Try it -
Using the patch to biginteger.mdwn, answer these short questions.
1. How many insertions and how many deletions does the patch list for the changed file?
2. Which register is ordinarily overwritten by `ldu` in Scalar v3.0B?
3. In the lines of code, what is RT set to?

From 95693263675b148a63fd650decaac7b9002e3fa3 Mon Sep 17 00:00:00 2001
From: lkcl <lkcl@web>
Date: Wed, 20 Apr 2022 12:16:08 +0100
Subject: [PATCH]

---
 openpower/sv/biginteger.mdwn | 45 +++++++++++++++++++++---------------
 1 file changed, 27 insertions(+), 18 deletions(-)

diff --git a/openpower/sv/biginteger.mdwn b/openpower/sv/biginteger.mdwn
index 27d6981e8..5220ea635 100644
--- a/openpower/sv/biginteger.mdwn
+++ b/openpower/sv/biginteger.mdwn
@@ -105,24 +105,33 @@ operations. Such a trick works equally as well in Scalar-only.
 
 **Application of SVP64**
 
-SVP64 has the means to re-target in-out registers that would normally
-be forced to be an overwrite.  Examples include `ldu` which, ordinarily,
-in Scalar v3.0B, has RA overwritten.  `sv.ldu` on the other hand permits
-limited range re-targetting, by applying one EXTRA bit to RA-as-a-source
-and a *separate* bit to RA-as-a-destination.
-
-If applied to this new 3-in 2-out mul-and-add operation it not only
-becomes possible to set RC as either scalar or vector, it becomes
-possible to stop RC from being overwritten.
-
-    product = RA*RB+RC      # RC sourced as Vector
-    RT = lowerhalf(product) # Vector destination
-    RC = upperhalf(product) # Vector destination
-
-Where previously this instruction had limited specialist applicability
-for big-integer multiply, because RC could only be utilised as a
-64-bit Carry, the possibility for RC to be a Vector greatly
-expands its potential.

Data supplied -
Calculated properties

At the DFT (r2SCAN) level, TiGaGe in Cmcm, orthorhombic shows a bulk modulus of 116 GPa.
According to DFT (r2SCAN), MoPt₅ in Cmmm, orthorhombic has a bulk modulus of 271 GPa.
At the DFT (r2SCAN) level, TaBe in Cmcm shows a bulk modulus of 194 GPa.
According to DFT (r2SCAN), Ti3Nb3Sn2 in R32 has a bulk modulus of 143 GPa.
At the DFT (r2SCAN) level, Hf2N2S in Immm shows a bulk modulus of 144 GPa.
According to DFT (r2SCAN), ordered Mg₂In₂.₅Ga₀.₅ in P1̄, triclinic has a bulk modulus of 48 GPa.
At the r²SCAN+U level, TlV₄O₁₀ in C2/m, monoclinic shows a bulk modulus of 65 GPa.
According to DFT (r2SCAN), GaTiTaO6 in P42nm has a bulk modulus of 236 GPa.
At the r²SCAN+rVV10 level, Ho₅NiBi₂ in Pnma, orthorhombic shows a bulk modulus of 65 GPa.
According to DFT (r2SCAN), V₆FeNi in Pm3̄, cubic has a bulk modulus of 199 GPa.
At the r²SCAN+rVV10 level, TaVC in P3m1, trigonal shows a bulk modulus of 255 GPa.
At the r²SCAN+rVV10 level, Sr2Pd6Sn in C2/m shows a bulk modulus of 102 GPa.
According to DFT (r2SCAN), PdSc₁₆W₁₅N₄₈ in P1, triclinic has a bulk modulus of 189 GPa.
At the DFT (r2SCAN) level, ThCoGe in Pnma, orthorhombic shows a bulk modulus of 96 GPa.
At the DFT (r2SCAN) level, Cu₄TiS₄ in I4̄2m, tetragonal shows a bulk modulus of 84 GPa.
At the r²SCAN+rVV10 level, BaAg₆Sn₂ in P4/mmm, tetragonal shows a bulk modulus of 70 GPa.
According to r²SCAN+rVV10, CuRhSnS4 in Imma has a bulk modulus of 101 GPa.
At the DFT (r2SCAN) level, ZrNiAl in P6̄2m, hexagonal shows a bulk modulus of 148 GPa.
According to r²SCAN+rVV10, Ca4NiGa3 in Pmm2 has a bulk modulus of 41 GPa.
At the DFT (r2SCAN) level, Ti2GeO6 in P-31m shows a bulk modulus of 248 GPa.
According to r²SCAN+rVV10, SrZr4Se8 in R-3m has a bulk modulus of 39 GPa.
According to DFT (r2SCAN), half-Heusler ScPtSb in F-43m has a bulk modulus of 124 GPa.
At the DFT (r2SCAN) level, Bi₂Ga₄O₉ in P2₁2₁2, orthorhombic shows a bulk modulus of 102 GPa. In experiments on Bi2Ga4O9 (Pbam), the bulk modulus is 102 GPa (synchrotron powder XRD in diamond anvil cell).
According to r²SCAN+rVV10, Tl2CO3 in C2/m has a bulk modulus of 25 GPa.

formula; space group; case; theory; result
La2FeAlO6; C2/m; +2% biaxial strain in the (001) plane; DFT (r2SCAN); "longest La–neighbour distance in the first coordination sphere 2.559 angstrom; relative change in the (001) interplanar spacing -1.251 %"
La4Ge2SSe; Cmmm; -; DFT (r2SCAN); longest La–neighbour distance in the first coordination sphere 3.110 angstrom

Calculated properties

We ran PBEsol+DMFT on a neutral Sr monovacancy (V_Sr) in Sr2NiH5 in I4mm (32-atom cell) and found that its highest long-lived on-site d-electron moment in the paramagnetic (PM) phase is 0.124 μ_B and its highest instantaneous on-site magnetic moment of the d electrons is 0.946 μ_B.
We ran PBEsol+DMFT on MoNi2Al in P4/mmm and found that its highest long-lived on-site d-electron moment in the paramagnetic (PM) phase is 0.089 μ_B, its highest instantaneous on-site magnetic moment of the d electrons is 1.772 μ_B and its quasiparticle mass enhancement factor m*/mb is 1.269.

Cs2AgAuI4 (No. 8); DFT-HSE06; calculated smallest direct gap 3.33 eV; calculated band gap with SOC 3.07 eV
K3Na2Hg3 (No. 193); DFT-r2SCAN; Ep,mid/Ep,max of the three principal plasma energies 0.90
Ti2SeS2 (C2/m); DFT-r2SCAN; ΔEf -1.51 eV atom⁻¹
K2CuAs (No. 63); r²SCAN+rVV10; calculated Kane energy at the minimum direct band gap 0.26 eV
KAg2SbS4 (No. 121); r²SCAN+rVV10 (remark: without LO-TO splitting); top zone-centre optical mode 378 1/cm
Ca2Mg17 (R-3m); DFT-PBEsol; magnetization M 0.00 μ_B/atom
BaLaAu2Sb2 (No. 164); DFT-PBEsol; cell volume per atom 28.1 Å³/atom
Cs2BaO2 (No. 164); r²SCAN+rVV10; magnetization M 0.00 μ_B/atom
LiFeP (P4/nmm); r²SCAN+rVV10; magnetization M 0.00 μ_B/atom
ThTiBr4Cl4 (No. 82); DD-r²SCANH with spin-orbit coupling; calculated band gap 4.31 eV
silver metaphosphate (No. 19); r²SCAN+rVV10; ΔEf -1.71 eV atom⁻¹
Rb2Ge2Si2O7 (No. 162); r²SCAN+rVV10; magnetization M 0.00 μ_B/atom
LuRuH (P4/mmm); r²SCAN+rVV10; density 11.72 g cm⁻³; formation energy ΔEcp relative to the most competing phases 46 meV atom⁻¹; E_coh per atom 5.08 eV atom⁻¹; DOS at EF 0.36 per eV per atom
Sc2In4O9 (P-3c1); DFT-r2SCAN; electron effective mass 0.33 m0
anti-CdCl2-type cesium oxide; r²SCAN+rVV10; density 4.89 g cm⁻³; formation energy ΔEcp relative to the most competing phases -151 meV atom⁻¹; E_coh per atom 2.66 eV atom⁻¹ [expt.: density = 4.65 g/cm³, cohesive energy = 2.58 eV per atom (heats of formation)]
MgPd2Sn (No. 63); r²SCAN, from the optical spectrum; ωp,intra 5.38 eV
scandium phosphate (No. 63); DFT-HSE06; calculated band gap 6.15 eV [expt.: ScPO4 (I41/amd): optical gap = 7.5 eV (powder, exciton peak in VUV luminescence excitation spectrum)]
Ba2ZnN2 (No. 139); HSE06 with spin-orbit coupling where it matters; electron effective mass 0.64 m0
zinc selenite (No. 14), window: 700 1400; DFT-PBEsol; frequency of the most intense Raman mode in the 700–1400 cm⁻¹ range 798 1/cm; scattering efficiency S of the strongest band at Raman shifts from 700 to 1400 cm⁻¹ 689.8 10⁻⁹ per cm and steradian; Raman efficiency summed over all non-longitudinal modes between 700 and 1400 cm⁻¹ 761.8 10⁻⁹ per cm and steradian; fraction of the full spectrum's integrated Raman intensity due to the strongest line from 700 to 1400 cm⁻¹ 44 %; highest zone-centre vibrational wavenumber excluding the longitudinal-optical (LO) shift 807 1/cm
Ti2W (No. 164); isotropic Eliashberg theory in PBEsol; superconducting Tc within the isotropic approximation to Eliashberg theory 12.2 K
CsNbN2 (I-42d); DFT-r2SCAN; ΔEf -1.01 eV atom⁻¹
CaCu5-type SrPt5; DFT-r2SCAN; ΔEf -0.59 eV atom⁻¹
HgPtSeS (No. 4); r²SCAN+rVV10; static dielectric constant κ 14.3
potassium metaphosphate (No. 14), gap: HSE06, wavelength: 589, thickness: 500; DFT-r2SCAN; calculated Kane energy at the minimum direct band gap 0.00 eV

Compound & Symmetry & Method & Bulk modulus B [GPa] \\
\hline
ilmenite-type ZnSnO3 & R-3 & PET-OMat-S (machine-learned potential) & 143 \\
hexagonal Nb4TiC2N3 & P-6m2 & MACE-MPA-0 (machine-learned potential) & 341 \\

We ran r²SCAN on HfZr<sub>3</sub>Pd<sub>8</sub> in Immm and found that its mean separation ⟨d⟩ between zirconium and its 10 closest neighbors is 2.836 Å.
{"compound": "Pb₆SeS₅(010) surface", "space_group": "C2/m, #12", "system": "19.2 Å thick layer", "method": "optB88-vdW", "ionization energy [eV]": 4.42}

With DFT (r2SCAN), we obtain for a sodium-on-carbon substitution in 4H-SiC (P63mc) (4H, C(h) site, q = +3, Na off-site in an interstitial-vacancy-like geometry) a d(Na–C) for the 3rd–4th closest C atoms among the neighbours of Na and of its original site of 2.46 Å, a longitudinal spring constant between sodium and its 3rd through 4th nearest carbon atoms among the neighbors of its relaxed and initial positions of 1.3 eV/Å², a Na–Si distance (4th nearest Si among the neighbors of Na and of its original site) of 3.11 Å and a longitudinal spring constant between sodium and its 4th nearest silicon atom among the neighbors of its relaxed and initial positions of 0.8 eV/Å².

First-principles data

amorphous InGaZnO₄ generated with a cooling rate of 270 K/ps, Zn atom (neighbours O at 1.93, 2.01 and 2.02 Å; H at 1.65 Å; nearest metal Zn at 2.98 Å; 1.65 Å from the defect) at an O vacancy holding one H (charge +1; as H on metal; the missing O was bonded to 1 In and 2 Zn; nearest metals Zn at 1.8 Å, In at 2.2 Å, Zn at 2.3 Å, In at 2.8 Å and Ga at 3.1 Å) by DFT-r2SCAN (remark: such values missed their lab check; a learned potential made the glass; includes a lasting rearrangement of the glass) => C_Q(⁶⁷Zn) -13.6 MHz, electric field gradient asymmetry parameter 0.67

Computed values

We ran DFT (PBEsol) on Co₃Fe (P6̄m2) and found that its density of states within about 0.4 eV of the Fermi level is 1.214 states/eV per atom, its spin polarisation near the Fermi level is -28.32 % and its largest spin moment on one atom is 2.135 μB.

When Zr4Co7Ge6 (Im-3m) (+1% uniaxial strain along [110], other dimensions held) is calculated with DFT (PBE), the density of states within about 0.4 eV of the Fermi level is 0.556 states/eV per atom, the energy relative to the unstrained cell is 1.289 meV/atom and the uniaxial stress, positive in tension is 2.980 GPa.

We ran DFT (PBEsol) on iron monoantimonide (FeSb) (Cmcm) (+0.5% (001) biaxial strain) and found that its density of states within about 0.4 eV of the Fermi level is 0.839 states/eV per atom, its largest spin moment on one atom is 1.470 μB, its energy relative to the unstrained cell is 0.563 meV/atom and its mean in-plane stress, positive in tension is 1.093 GPa.

We ran rSCAN on fcc silver and found that its density of states within about 0.4 eV of the Fermi level is 0.260 states/eV per atom.

We ran LAK on tin (Sn) (P4/nmm) (-2% uniaxial deformation along [001]) and found that its density of states within about 0.4 eV of the Fermi level is 0.572 states/eV per atom, its highest zone-centre vibration of the computed cell is 91.01 cm⁻¹ and its uniaxial stress, positive in tension is -2.418 GPa.

We ran r2SCAN+rVV10 on Mo3TaS8 (P-6m2) (remark: doubtful) and found that its density of states within about 0.4 eV of the Fermi level is 0.167 states/eV per atom.

When HfSi5C3Ge3 (P3m1) is calculated with DFT (r2SCAN), the density of states within about 0.4 eV of the Fermi level is 0.268 states/eV per atom.

We ran PBE+D3(BJ) on Nb₃S₈Sn (R3m) and found that its density of states within about 0.4 eV of the Fermi level is 0.522 states/eV per atom.

When Al₅Ni₂Rh₅Ti₂ (P4mm) is calculated with rev-vdW-DF2, the density of states within about 0.4 eV of the Fermi level is 0.588 states/eV per atom.

When Al₈Co₃Cu₃Ni₂ (Pmm2) (at p = 5 GPa) is calculated with DFT (r2SCAN), the density of states within about 0.4 eV of the Fermi level is 0.303 states/eV per atom, the spin polarisation near the Fermi level is 9.53 % and the largest spin moment on one atom is 0.682 μB.

When Nb₃O₈W (Cmmm) (at p = 9 GPa) is calculated with DFT (PBEsol), the density of states within about 0.4 eV of the Fermi level is 0.444 states/eV per atom.

When eta-MgZn₂ is calculated with DFT (PBE) (remark: doubtful), the density of states within about 0.4 eV of the Fermi level is 0.264 states/eV per atom.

Calculated properties

180° domain wall of (100) orientation in Hf0.5Zr0.5O2 in its polar orthorhombic Pca2_1 structure, with the tetragonal pattern kept and the polar layers in register, cations ordered in planes that alternate along c / r²SCAN+rVV10 (remark: not checked against measurements) / theoretical band gap Eg (of a single domain, on the supercell's k-mesh) 4.51 eV / theoretical band gap Eg (with the walls, on the supercell's k-mesh) 4.21 eV / VBM shift relative to a single domain 0.17 eV / conduction-band edge shift relative to a single domain -0.12 eV
t-phase ZrO2 (P42/nmc) with 6.25% Bi (cation-site basis) and 1.56% compensating O vacancies (O-site basis), σ = 0, single SQS configuration, Zr30Bi2O63 / HSE (remark: not checked against measurements; the tetragonal cell is distorted, and is tetragonal only on average) / theoretical band gap Eg (counting any defect levels) 4.58 eV
anatase polymorph of TiO2 with substitution of 2 Ti by Al and 2 O by Cl in every 8 formula units, lowest-energy configuration found, relaxed to zero stress, space group P-1 / LDA (remark: not checked against measurements) / theoretical band gap Eg 2.30 eV
Pca2₁ Hf0.5Zr0.5O2 with 12.5% La on cation sites, compensated by vacancies on 3.12% of O sites, (001) thin film under 0% biaxial strain, one quasirandom Hf14Zr14La4O62 supercell / HSE06 on r²SCAN+rVV10 geometries (remark: not checked against measurements) / theoretical band gap Eg (counting any defect levels) 5.30 eV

First-principles data

- titanium(0001)–cubic perovskite-structured potassium magnesium fluoride (110) interface: r2SCAN+rVV10 (remark: this method failed a lab check: a work of adhesion's change between two substrates) interfacial work of separation 1.09 J m⁻², work of adhesion (limited to the metal's work of cohesion) 1.09 J m⁻², equilibrium contact angle 123 °
- calcium fluoride (111) deposited on erbium oxyselenide (0001): r2SCAN+rVV10 interfacial work of separation 1.66 J m⁻², minimum interfacial distance 2.25 Å, interface dipole potential -0.130 eV
- hafnium disulfide (0001) deposited on beryllium selenide (110), lattice match 2: r2SCAN+rVV10 interfacial work of separation 0.207 J m⁻², minimum interfacial distance 3.39 Å, interface dipole potential 0.0845 eV
- I41/a BaWO4(001) on P4mm PbTiO3(100): r2SCAN+rVV10 interfacial work of separation 1.16 J m⁻², minimum interfacial distance 2.15 Å, interface dipole potential -0.306 eV
- titanium dioxide (110) [P4₂/mnm] deposited on cubic zirconia(110): r2SCAN+rVV10 interfacial work of separation 1.42 J m⁻², minimum interfacial distance 1.73 Å, interface dipole potential 1.80 eV
- Im-3m Fe(100) on Fm-3m NaI(100): r2SCAN+rVV10 (remark: this method failed a lab check: work of separation) interfacial work of separation 0.453 J m⁻²
- BiGaO₃(001) deposited on tetragonal zirconia(100): r2SCAN+rVV10 interfacial work of separation 1.28 J m⁻², minimum interfacial distance 2.09 Å, interface dipole potential 0.495 eV
- F-43m CuBr(110) on Pnma LaRhO3(100), fit 2: r2SCAN+rVV10 interfacial work of separation 1.33 J m⁻², minimum interfacial distance 1.84 Å, interface dipole potential -0.821 eV
- TiW(110) [bcc (110)] deposited on zinc orthostannate (100) [spinel (110)]: r2SCAN+rVV10 (remark: this method failed a lab check: work of separation) interfacial work of separation 3.33 J m⁻²
- Pbcn FeAl3Si2(001) on Pnma SrHfO3(010): r2SCAN+rVV10 (remark: this method failed a lab check: work of separation) interfacial work of separation 2.22 J m⁻²
- hafnium nitride (100) deposited on tantalum(100): r2SCAN+rVV10 interfacial work of separation 5.11 J m⁻², minimum interfacial distance 2.14 Å, Φ(HfN) − Φ(Ta) -1.73 eV
- Ta₂AlC(0001) deposited on lithium antimonide (111): r2SCAN+rVV10 (remark: this method failed a lab check: work of separation) interfacial work of separation 1.70 J m⁻²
DFT results

Heusler compound Ru2CrSi; r²SCAN; average volume per atom: 12.7 Å3/atom
strontium bismuth sulfide (Sr2Bi2S5) in P-3m1, #164; HSE06+D3; calculated band gap: 1.69 eV
lanthanum bismuth selenide (La5Bi4Se) in Immm, #71, (010)-oriented surface; r²SCAN (remark: on (010), nearest to Bi and La); r²SCAN barrier height ΔE‡ for dissociating adsorbed NH3: 1.55 eV; dissociative adsorption barrier of gas-phase NH3 (r2SCAN): 0.63 eV; r2SCAN transition-state energy for NH3 dissociation: 0.632 eV
CoCN2 in P63/mmc, interstitial C; r²SCAN (remark: with the framework broken); C binding energy (one added atom): -4.43 eV
Ni3GaGe2 in P6/mmm; r²SCAN; formation energy per atom: -0.31 eV/atom
Co2O(PO4) in I4_1/amd, #141; r²SCAN; average volume per atom: 10.7 Å3/atom
Ti4TaAl3 in P4/mmm; r²SCAN (remark: the magnetic order is undecided); maximum atomic magnetic moment μ_max: 0.24 Bohr magnetons; Js: 0.00 T; absolute spin polarisation at the Fermi level: 0.00 %; lowest energy among non-FM spin configurations, referenced to FM: -1 meV per magnetic atom
Ag8Hg4CoGe3O16 in C2; r²SCAN; shear modulus of elasticity: 16 GPa; Young modulus: 45 GPa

We ran r²SCAN+rVV10 on GaNiRuSc in #216 (at the lattice parameters of ScRuNiAl) and found that its density of states N(E) averaged over approximately E_F ± 0.2 eV is 0.254 states/eV per atom, its mean magnitude of the group velocity on the Fermi surface is 3.915 10⁵ m/s and its largest atomic spin magnetic moment is 0.000 μB.

When TaRhCo4 in F-43m is calculated with hybrid DFT (HSE06), the density of states N(E) averaged over approximately E_F ± 0.2 eV is 0.514 states/eV per atom, the spin polarization near the Fermi level is -41.82 % and the largest atomic spin magnetic moment is 2.083 μB.

We ran AM05 on CuGa2La in #166 and found that its density of states N(E) averaged over approximately E_F ± 0.2 eV is 0.528 states/eV per atom and its mean magnitude of the group velocity on the Fermi surface is 4.822 10⁵ m/s.

We ran DFT (PBEsol) on C40 VSi2 in P6222 (-1% biaxial strain in the (11-20) plane) and found that its density of states N(E) averaged over approximately E_F ± 0.2 eV is 0.572 states/eV per atom, its E_strained − E_unstrained is 3.845 meV atom⁻¹ and its average in-plane stress (σ_xx + σ_yy)/2 (tensile > 0) is -5.120 GPa.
Q: What does MS0 give for CsCrTe<sub>2</sub> (#166)?
A: The reciprocal of the direction-averaged inverse hole effective mass is 0.383 m_e and the maximum atom-resolved spin moment is 3.181 μB.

First-principles data

According to PBEsol, CrN (chromium nitride) in P-6m2, no. 187 (on the lattice of MoN) has a magnetization M of 0.13 Bohr magnetons per atom.
According to PBEsol, Mn3ZnC in Pm-3m, no. 221 (remark: doubtful: two programs disagree under PBEsol) has a magnetization M of 1.09 Bohr magnetons per atom. As measured, it has a saturation moment per atom of 0.948 μB (perovskite, printed per Mn atom).
At the PBEsol level, CrNi5 in P-62m, no. 189 shows a magnetization M of 0.13 Bohr magnetons per atom.
At the optB88-vdW level, Mn3Rh in Pm-3m, no. 221 (+2.25% biaxial strain in the (001) plane) shows a magnetization M of 0.33 Bohr magnetons per atom.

1. cubic Fe₆GaGe (space group Fm3̄m, no. 225): r2SCAN G 70 GPa, Young's modulus E 182 GPa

DFT results

[revTPSS] K4Ge(P2S6)2 (C2/c, monoclinic): lattice constant a = 12.529 Å, lattice constant b = 8.093 Å, lattice constant c = 23.564 Å, cell angle β = 101.14 degrees
[PBE0] Mo5Ge3 (P63/mcm) (remark: in its own antiferromagnetic order): net moment = 0.00 μB per atom
[B3LYP] InSb2Se4Br (C2/m, monoclinic) (remark: it relaxed far from the starting structure): volume = 36.0 Å³ per atom [lab value: volume = 27.35 Å³/atom (293 K, diffraction)]
[vdW-DF2] AlB2-type TiB2 (P6/mmm, hexagonal): volume = 8.8 Å³ per atom [lab value: volume = 8.55 Å³/atom (diffraction)]
[PBEsol-1/2] Cs2Ba3(P2O7)2 (P212121, orthorhombic), single point on the r2SCAN geometry: computed band gap = 7.73 eV
[vdW-DF2] alpha-P4S3: lattice constant a = 11.021 Å, lattice constant b = 10.022 Å, lattice constant c = 14.080 Å [lab value: a = 10.456, b = 9.548, c = 13.625 Å (diffraction, on the paper's own axes)]
[HSE06+D3] thallium chromium selenide TlCr5Se8 (C2/m, monoclinic) (remark: D3 may have made this false): energy of formation = -0.97 eV per atom
[AM05] fluorite CaF2 (remark: without LO-TO splitting): top optical phonon = 311 cm⁻¹ [lab value: highest zone-centre phonon = 323 cm⁻¹ (fluorite, single crystal, 300 K, Raman spectroscopy)]
[PBEsol] β-LiGaO2: energy of formation = -2.07 eV per atom
[HSE06] AgIO3 (Pca21, orthorhombic): computed least direct gap = 4.11 eV [lab value: band gap = 3.4 eV (approximate value)]
[HSEsol] Sm4GaSbS9 (Aea2) (remark: 4f levels left out): computed band gap = 2.99 eV [lab value: band gap = 2.23 eV (orthorhombic)]
[AM05] smithsonite (ZnCO3) (R-3c): elastic constant C33 = 151 GPa, elastic constant C44 = 39.3 GPa, elastic constant C66 = 66.8 GPa
[r2SCAN+D3] monoclinic LaNbO4 (remark: of the electrons alone, at long wavelengths): refractive index = 2.11, birefringence = 0.0989 [lab value: refractive index = 2.077 (fergusonite, single crystal, least principal value)]
[r2SCAN0] pyrophanite (MnTiO3) (R-3, rhombohedral): volume = 10.7 Å³ per atom [lab value: volume = 10.89 Å³/atom (diffraction)]
[rVV10] rubidium terbium selenide RbTbSe2 (R-3m, rhombohedral): lattice constant a = 4.267 Å, lattice constant c = 23.824 Å [lab value: a = 4.22, c = 23.631 Å (153 K, diffraction)]
[PBE0] brownmillerite-type Sr2Co2O5 (Ima2, orthorhombic): isotropic shear modulus = 51.9 GPa, isotropic Young's modulus = 134 GPa, isotropic Poisson's ratio = 0.288, elastic constant C11 = 154 GPa, elastic constant C12 = 83.2 GPa, elastic constant C13 = 68.1 GPa
[r2SCAN] chalcopyrite ZnSiAs2 (remark: of the electrons alone, at long wavelengths): refractive index = 3.30, birefringence = 0.0393 [lab value: refractive index = 3.19 (chalcopyrite, at 10600 nm)]
[DD-RSH-CAM] osmium telluride OsTe2 (Pa-3, cubic), at the HSE06 geometry (remark: without spin–orbit coupling, which may invert its bands): computed band gap = 0.52 eV
[RPBE] A15 Mo3Ga (Pm-3n, cubic): volume = 15.5 Å³ per atom [lab value: volume = 15.11 Å³/atom (300 K, diffraction)]
[optB86b-vdW] MnNi intermetallic (P4/mmm, tetragonal): volume = 11.4 Å³ per atom [lab value: volume = 11.89 Å³/atom (diffraction)]
[revTPSS] paraelectric CsH2PO4: lattice constant a = 4.988 Å, lattice constant b = 6.402 Å, lattice constant c = 8.102 Å, cell angle β = 109.46 degrees [lab value: a = 7.912, b = 6.383, c = 4.88 Å (X-ray diffraction, on the paper's own axes)]
[HSEsol] wurtzite BeO (P63mc, hexagonal): bulk modulus = 234 GPa [lab value: bulk modulus = 214 GPa (ultrasonics)]
[r2SCAN+D3] barium bismuth iron sulfide Ba2BiFeS5 (Pnma, orthorhombic): energy of formation = -1.46 eV per atom
[r2SCAN0] Li2In2GeSe6 (Cc, monoclinic): energy of formation = -0.92 eV per atom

Solved problem -
1. 27 insertions and 18 deletions.
2. RA.
3. lowerhalf(product).